The X-Axis depicts a typical Producer Distribution Channel Consumer Supply Chain with the 'Producer' on the left and 'Consumer' on the right side.

So, the two ends of the 'Smiling Curve' depict high value addition with a low value addition in the middle. Early stages of computerization made middle-management layers redundant and irrelevant within organizations.




Stan Shih's Smiling Curve Business Model explains the Impact of the Internet on the Value Addition Distribution in any Organizational's Supply Chain from the Producer on the left side to the Consumer on the Right Side. The Low Value-Add Middle Layers are in the Centre.

As per this model, The greatest Value Addition in any Product, Service or Idea happens either at the 'Creation' stage on the left hand side of the 'Smiling Curve' or at the 'Consumption' Stage on the right hand side of the 'Smiling Curve'.

The region in the middle between the 'Producer' and the 'Consumer' has the least value addition.

The Internet has drastically shortened the Gap between the 'Builders' and 'Users' of any Product, Service or Idea, irrespective of geography, nationality or hierarchy.

Middlemen who find themselves squeezed in between the producers and consumers will have to seek new ways of adding value. e.g. Airline Travel Agents whose commissions have been cut by airlines will need to devise innovative strategies to create value for their customers.
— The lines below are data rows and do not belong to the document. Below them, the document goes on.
Relaxed structures: ScInN2

Biaxial strain was applied to ScInN2 in the (0001) plane. Positive strain is tensile. Indices refer to the conventional cell of the ordered crystal (R-3m). On the cubic axes of the simpler crystal in which Sc and In aren't told apart, (0001) is of the type {111}. The atoms and the rest of the lattice relaxed, so that the only stress is the imposed one.

ScInN2 (R-3m), -1.5% biaxial strain in the (0001) plane, relaxed in PBEsol (Quantum ESPRESSO):
{"group": "R-3m", "cell": {"a": 3.187, "c": 31.649}, "sites": [["In", "6c", 0, 0, 0.1233], ["N", "3a", 0, 0, 0], ["N", "3b", 0, 0, 0.5], ["N", "6c", 0, 0, 0.2535], ["Sc", "6c", 0, 0, 0.3741]]}

ScInN2 (R-3m), -1.5% biaxial strain in the (0001) plane, relaxed in r2SCAN (VASP):
{"group": "R-3m", "cell": {"a": 3.204, "c": 31.845}, "sites": [["In", "6c", 0, 0, 0.1237], ["N", "3a", 0, 0, 0], ["N", "3b", 0, 0, 0.5], ["N", "6c", 0, 0, 0.2528], ["Sc", "6c", 0, 0, 0.3743]]}

ScInN2 (R-3m), -0.75% biaxial strain in the (0001) plane, relaxed in PBEsol (Quantum ESPRESSO):
{"group": "R-3m", "cell": {"a": 3.211, "c": 31.522}, "sites": [["In", "6c", 0, 0, 0.1233], ["N", "3a", 0, 0, 0], ["N", "3b", 0, 0, 0.5], ["N", "6c", 0, 0, 0.2535], ["Sc", "6c", 0, 0, 0.3741]]}

ScInN2 (R-3m), -0.75% biaxial strain in the (0001) plane, relaxed in r2SCAN (VASP):
{"group": "R-3m", "cell": {"a": 3.229, "c": 31.725}, "sites": [["In", "6c", 0, 0, 0.1237], ["N", "3a", 0, 0, 0], ["N", "3b", 0, 0, 0.5], ["N", "6c", 0, 0, 0.2528], ["Sc", "6c", 0, 0, 0.3743]]}

ScInN2 (R-3m), +0.75% biaxial strain in the (0001) plane, relaxed in PBEsol (Quantum ESPRESSO):
{"group": "R-3m", "cell": {"a": 3.259, "c": 31.27}, "sites": [["In", "6c", 0, 0, 0.1233], ["N", "3a", 0, 0, 0], ["N", "3b", 0, 0, 0.5], ["N", "6c", 0, 0, 0.2535], ["Sc", "6c", 0, 0, 0.3742]]}

ScInN2 (R-3m), +0.75% biaxial strain in the (0001) plane, relaxed in r2SCAN (VASP):
{"group": "R-3m", "cell": {"a": 3.277, "c": 31.489}, "sites": [["In", "6c", 0, 0, 0.1237], ["N", "3a", 0, 0, 0], ["N", "3b", 0, 0, 0.5], ["N", "6c", 0, 0, 0.2528], ["Sc", "6c", 0, 0, 0.3744]]}

ScInN2 (R-3m), +1.5% biaxial strain in the (0001) plane, relaxed in PBEsol (Quantum ESPRESSO):
{"group": "R-3m", "cell": {"a": 3.284, "c": 31.146}, "sites": [["In", "6c", 0, 0, 0.1233], ["N", "3a", 0, 0, 0], ["N", "3b", 0, 0, 0.5], ["N", "6c", 0, 0, 0.2535], ["Sc", "6c", 0, 0, 0.3742]]}

ScInN2 (R-3m), +1.5% biaxial strain in the (0001) plane, relaxed in r2SCAN (VASP):
{"group": "R-3m", "cell": {"a": 3.302, "c": 31.372}, "sites": [["In", "6c", 0, 0, 0.1237], ["N", "3a", 0, 0, 0], ["N", "3b", 0, 0, 0.5], ["N", "6c", 0, 0, 0.2528], ["Sc", "6c", 0, 0, 0.3744]]}

ScInN2 (R-3m), +1.5% biaxial strain in the (0001) plane, other dimensions held, relaxed in PBEsol (Quantum ESPRESSO):
{"group": "R-3m", "cell": {"a": 3.284, "c": 31.396}, "sites": [["In", "6c", 0, 0, 0.1233], ["N", "3a", 0, 0, 0], ["N", "3b", 0, 0, 0.5], ["N", "6c", 0, 0, 0.2535], ["Sc", "6c", 0, 0, 0.3742]]}

ScInN2 (R-3m), +1.5% biaxial strain in the (0001) plane, other dimensions held, relaxed in r2SCAN (VASP):
{"group": "R-3m", "cell": {"a": 3.302, "c": 31.608}, "sites": [["In", "6c", 0, 0, 0.1237], ["N", "3a", 0, 0, 0], ["N", "3b", 0, 0, 0.5], ["N", "6c", 0, 0, 0.2528], ["Sc", "6c", 0, 0, 0.3744]]}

Similarly, traditional matrimonial service bureaus and real estate agents in India are finding themselves increasingly irrelevant in the Internet era unless they modernize and automate their systems & processes.

This is happening uniformly across the globe.

As a small example, two the largest retailers in the world Walmart and the French Giant Carrefour came to India seeking contacts with Only Direct Manufacturers.

Without any agents or middlemen in between who could supply to them as per their exacting specifications.

Dell and CISCO are other best known examples of large organizations that have epitomized the practical implementation of the 'Smiling Curve' Model.

To our minds, understanding the 'Smiling Curve' is key to evolving effective Business Strategies in this Internet Age.

It underlines the key value addition Role that individuals and organizations can play in this global internet economy.

That Of innovating to provide a distinctive unique product or service at the best possible price & service levels.